When the Other Party is Unrepresented – A Script
| April 09, 2014
There are three messages you must get through to an unrepresented party when you represent a client in a trade in real estate with that unrepresented party.
- I represent my client and their interests
- I do not represent you or your interests
- If you wish to be represented, you need to find another agent
It’s that simple. Real estate industry professionals help consumers understand many complex things in various situations. This isn’t one of those.
Let’s say you represent a buyer. The buyer is interested in a For Sale By Owner (FSBO) property. You call the seller to arrange a viewing of the property. You meet the seller and explain customer status using the Consumer Relationships Guide. You ask the seller to sign a Customer Acknowledgment that says these three things. If the seller doesn’t understand, repeat it until they do.
Let’s say you represent a new home builder with whom you’ve worked as an agent for many years. You and the builder have closed many transactions together. A buyer calls you and is interested in one of the builder’s new homes. You set up a viewing. You meet the buyer and explain customer status using the Consumer Relationships Guide. You ask the buyer to sign a Customer Acknowledgment that says these three things. If the buyer doesn’t understand, repeat it until they do.
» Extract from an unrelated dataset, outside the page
17.8, "mean_absolute_difference_in_changes_between_members_as_percent_of_their_mean_size": 16.0}, "TASK against HSE06": {"on_each_member's_sign": {"agree": 4, "disagree": 0}, "on_each_pair's_order": {"agree": 5, "disagree": 0, "too_close_to_tell": 1}, "mean_difference": -0.872, "mean_absolute_difference_as_percent_of_the_mean_size": 28.4, "mean_absolute_difference_in_changes_between_members_as_percent_of_their_mean_size": 46.0}, "r²SCAN against HSE06": {"on_each_member's_sign": {"agree": 4, "disagree": 0}, "on_each_pair's_order": {"agree": 5, "disagree": 0, "too_close_to_tell": 1}, "mean_difference": -0.927, "mean_absolute_difference_as_percent_of_the_mean_size": 30.2, "mean_absolute_difference_in_changes_between_members_as_percent_of_their_mean_size": 16.6}}}, {"quantity": "the level +2/+1 with the passivant, in eV over the valence edge of amorphous InGaZnO₄", "methods_and_checks": ["Plane-wave PAW DFT, with waves that fade out about a cutoff of 510 eV and end at 561, the one k-point (¼, ¼, ¼) and 0.01 eV of Gaussian smearing. The meta-GGA r²SCAN and the screened hybrid HSE06 each relaxed all the atoms, at a fixed lattice. The learned potential PET-MAD proposed the forms. Each defect is in its lowest held charge, and a group such as OH is whole unless a note says otherwise. A layer's band edges are calculated apart, in the same functional on a k-mesh, and lined up by the potential at its inner atoms. They are the bulk material's, and lack a thin layer's confinement, though a monolayer's are those of the lone sheet. A crystal's have r²SCAN's shift from spin–orbit coupling, which nothing else has, and a glass's lie in the tails of its bands. Against 10 measured activation energies of H₂'s reaction with dangling bonds and of the H's loss, with zero-point terms, HSE06 was 0.35 eV off on average (16% of their size). That missed our marks, but beat predicting no change between like cases. The others' mean misses were: HISS 0.36 eV (17%), r²SCAN 0.39 eV (18%). At the Si and Ge of a channel, its barriers counted from H₂ in the gas were on average 0.33 eV too low (21%), and its energies to free an H atom 0.48 eV too high (18%). Those are all in Si, SiGe, SiC or SiO₂, and no other material's, passivant's or step's energy was checked. r²SCAN's anharmonic X–H stretches were on average 2.2% from 12 measured ones, some of them on free surfaces. That missed our marks, but beat predicting no change between like cases. Against 10 measured levels of dangling bonds at Si and SiC under SiO₂, HSE06 was 0.58 eV off on average (28% of the gap). That failed our check, as it did no better between like cases than predicting no change. On Si its +1/0 levels were on average 0.31 eV too low (28%), and its 0/−1 levels 0.13 eV too high (12%). On SiC those of a C adatom over a second-layer C, which may not be the measured centre, were 2.01 eV too high (62%). Against 46 measured levels of main-group defects in bulk crystals, placed in the middle of such stacks' channels, HSE06 gave a value for 43, and was 0.13 eV off on average (7% of the gap). That missed our marks, but beat predicting no change between like cases. Against 24 measured levels of transition metals placed likewise, HSE06 was 0.18 eV off on average (13% of the gap). That passed our check. Against 9 measured levels in insulators, which are less surely assigned, HSE06 gave a value for 7, and was 0.54 eV off on average (8% of the insulator's calculated gap), mostly too low. That missed our marks, but beat predicting no change between like cases. Against 36 measured valence offsets at insulators, HSE06 was 0.73 eV off on average (36% of their size), mostly too low. That missed our marks, but beat predicting no change between like cases. HSE06's isotropic hyperfine couplings were a median of 22% from 9 measured ones. That missed our marks, but beat predicting no change between like cases. For amorphous Al₂O₃ on amorphous InGaZnO₄, the HSE06 barrier for holes from amorphous InGaZnO₄ into amorphous Al₂O₃, as a mean over its interfaces, is 1.21 eV (127%) under one laboratory's measurement, and has the opposite sign, so which side's band edge is the higher is probably wrong here."], "members": [{"member": "at a depth of 0.4 Å (O214, which was bonded to two Al and two In)", "note": "In HSE06 these two charges are never the lowest together. In HSE06's charge +3 the passivant has left the vacancy's neighbours, and bonds only to O93. The vacancy has itself moved or spread, so that charge's energies and levels include a rearrangement, which the bare defect's may lack. In 24 such cases with H, r²SCAN suggests that this added a median of 0.7 eV (17%) to the binding energy. In HSE06's charge +2 the passivant has left the vacancy's neighbours, and bonds only to O93. That charge's energies and levels are those of the open vacancy with the passivant beside it. At mid-gap HSE06's binding energy against interstitial H is 0.68 eV, though that and the bare defect are both positive. It probably comes from the glass's unlike sites, or a rearrangement that only the passivated cell has, and doesn't show an attraction. Bare: In HSE06 these atoms have left their sites in the clean stack, by up to 1.7 Å: in charge +2, Zn46, Zn49, Al148 and Al177. The energies and levels of such a charge include that rearrangement. Bare: In HSE06 the far atoms' potential fits the model of charge +2 poorly, so its correction is less sure. With the passivant: In HSE06 these atoms have left their sites in the clean stack, by up to 2.4 Å: in charge +3, O93 and O128; in charge +2, Al177; in charge +1, Zn49, O93 and Al148. The energies and levels of such a charge include that rearrangement. With the passivant: In charge +2 the atoms ended in different forms in HSE06 and r²SCAN, so part of their difference is one of structure. With the passivant: In HSE06 the far atoms' potential fits the model of charge +3 poorly, so its correction is less sure.", "HSE06": 2.18, "HISS": 2.64, "TASK": 0.82, "r²SCAN": 1.3}, {"member": "at a depth of 2.0 Å (O73, which was bonded to two Al)", "note": "In HSE06 these two charges are never the lowest together. In HSE06's charge +3 the passivant has left the vacancy's neighbours, and bonds only to O139. That charge's energies and levels are those of the open vacancy with the passivant beside it. In HSE06's charge +2 the passivant has left the vacancy's neighbours, and bonds only to O139. That charge's energies and levels are those of the open vacancy with the passivant beside it. With the passivant: In r²SCAN charge +3 lies 0.59 eV lower once the defect has moved to a site nearby, which isn't counted here. With the passivant: In HSE06 these atoms have left their sites in the clean stack, by up to 1.5 Å: in charge +3 and +2, O111. The energies and levels of such a charge include that rearrangement.", "HSE06": 1.84, "HISS": 2.31, "TASK": 0.66, "r²SCAN": 0.91}, {"member": "at a depth of 5.1 Å (O234, which was bonded to three Al)", "note": "In HSE06 these two charges are never the lowest together. In HSE06's charge +3 the passivant has left the vacancy's neighbours, and bonds only to O236. That charge's energies and levels are those of the open vacancy with the passivant beside it. In HSE06's charge +2 the passivant has left the vacancy's neighbours, and bonds only to O201. That charge's energies and levels are those of the open vacancy with the passivant beside it. Bare: In HSE06's charge +2 the stack has rebonded well beyond the defect, and an atom over 5 Å away has moved by over 1 Å. Its energy and levels include that rearrangement. With the passivant: In HSE06's charge +3 the stack has rebonded well beyond the defect, and an atom over 5 Å away has moved by over 1 Å. Its energy and levels include that rearrangement.", "HSE06": 0.94, "HISS": 1.38, "TASK": -0.26, "r²SCAN": -0.01}], "agreement": {"margin": 0.05, "all methods": {"on_each_member's_sign": {"agree": 2, "disagree": 1}, "on_each_pair's_order": {"agree": 3, "disagree": 0}}, "HISS against HSE06": {"on_each_member's_sign": {"agree": 3, "disagree": 0}, "on_each_pair's_order": {"agree": 3, "disagree": 0}, "mean_difference": 0.457, "mean_absolute_difference_as_percent_of_the_mean_size": 27.6, "mean_absolute_difference_in_changes_between_members_as_percent_of_their_mean_size": 2.4}, "TASK against HSE06": {"on_each_member's_sign": {"agree": 2, "disagree": 1}, "on_each_pair's_order": {"agree": 3, "disagree": 0}, "mean_difference": -1.25, "mean_absolute_difference_as_percent_of_the_mean_size": 75.4, "mean_absolute_difference_in_changes_between_members_as_percent_of_their_mean_size": 14.5}, "r²SCAN against HSE06": {"on_each_member's_sign": {"agree": 2, "disagree": 0, "too_close_to_tell": 1}, "on_each_pair's_order": {"agree": 3, "disagree": 0}, "mean_difference": -0.92, "mean_absolute_difference_as_percent_of_the_mean_size": 55.6, "mean_absolute_difference_in_changes_between_members_as_percent_of_their_mean_size": 5.6}}}]}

So, what do you if the FSBO seller asks if the asking price is appropriate? Remind them that they are a customer and you can’t offer advice or opinions. What about the unrepresented buyer asking what price to offer? Remind them that they are a customer and you can’t provide advice. Saying or doing any more than that places you at risk of creating an implied representation relationship, which conflicts with the Customer Acknowledgement that they signed.
What do YOU say and do when dealing with unrepresented sellers and buyers?